In football lingo, you'd call it a reverse, cause that sums up Robert Showler's attitude towards the sport he once loved.
"It was almost a decade before I actually came back and went to a game," he said.
It was, about a decade ago, that his son Kyle was getting ready to go off to war.
"The night before he's in his bedroom packing up his, all of his belonging to go to , and I'm watching a football game," he said.
A few months later, Kyle was killed in Iraq after a roadside bomb detonated near his Humvee.
"Lord Jesus, these folks are burdened with a grief that will not cease," said a speaker at his funeral.
That eulogy was spot on, because that grief came with a dose of guilt that wouldn't go away.
"It was hard knowing that I'd kind of blew the last time that I had to spend with him watching a football game," he said.
When he finally did start going to games again, it was probably a little strange. But he couldn't have imagined how strange things would get when he simply tried to find something to drink.
"We were getting ready to enter the stadium, and we were looking for bottled water," he said.
He found a tailgate with a nice lady who was raising money for the student veterans, and when he told her about his son...
"She just said will you hold on a minute? I've got somebody I want you to meet, my husband," she said.
"My wife's yelling at me, get over here, I have someone for you to meet," said Gabe Sevigny. He had never met Robert, but he knew who he was instantly.
"They have the same eyes, so I could definitely tell at first, I knew exactly who it was," said Gabe.
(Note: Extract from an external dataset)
{"compound": "AlB2-type YB2", "method": "anisotropic Eliashberg theory in r2SCAN", "anisotropic Migdal–Eliashberg critical temperature Tc calculated with r²SCAN [K]": 1.1}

Simulation summary

Within GGA-PBEsol, the Fe interstitial in diamond cubic Si (charge q = 0, 2S = 2) (remark: from a small supercell, whose images affect the defect strongly) is found to have a d(Fe–Si) for the 4 closest Si atoms of 2.39 Å, a harmonic iron–silicon stretch constant for the 4 closest silicon atoms of 3.1 eV/Å², a Fe–Si distance (5th to 10th nearest Si atoms) of 2.71 Å and a bond-stretching force constant k between Fe and its 5th through 10th closest Si atoms of 0.7 eV/Å².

The last time he had seen those eyes was serving with Kyle in Iraq.
"He was always happy too, always lifting people up. His picture is hanging on my wall still in my living room, and my kids will know who he was," he said.
What are the odds that they'd meet in a sea of 82,000 people? What are the odds that he'd have a dog tag tattoo on his arm with Kyle's name on it to honor him? What are the odds that Gabe and Robert would both be suffering from the same thing?
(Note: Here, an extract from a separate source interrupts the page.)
Ag4Si5O12 [I-4, no. 82] by DFT (r2SCAN) → total magnetic moment per atom 0.00 μ_B/atom
CsRbTe2 [Pmc21, no. 26] by r2SCAN+rVV10 → B_0 16 GPa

"That's where my guilt comes in, is the morning of, I, I was supposed to be in the middle convoy," said Gabe.
Kyle was normally in the lead vehicle, but on that day, Gabe and Kyle had switched, and Kyle was where Gabe would have normally been sitting when that bomb went off.
"That could have been me and I don't live with that guilt anymore that it should have been. I, I'm thankful for the opportunity that I have," he said.
From Robert's end, his guilt has gotten better too. An feat of healing that you can't help but think Kyle had something to do with.
"Last couple of days I kind of felt like, you know hearing Gabe's story and kind of some of the guilt that he had and some of the guilt that I had, that maybe Kyle, was, just, had brought us together, I don't know, you know," said Robert.
In football lingo, you'd call that, a Hail Mary.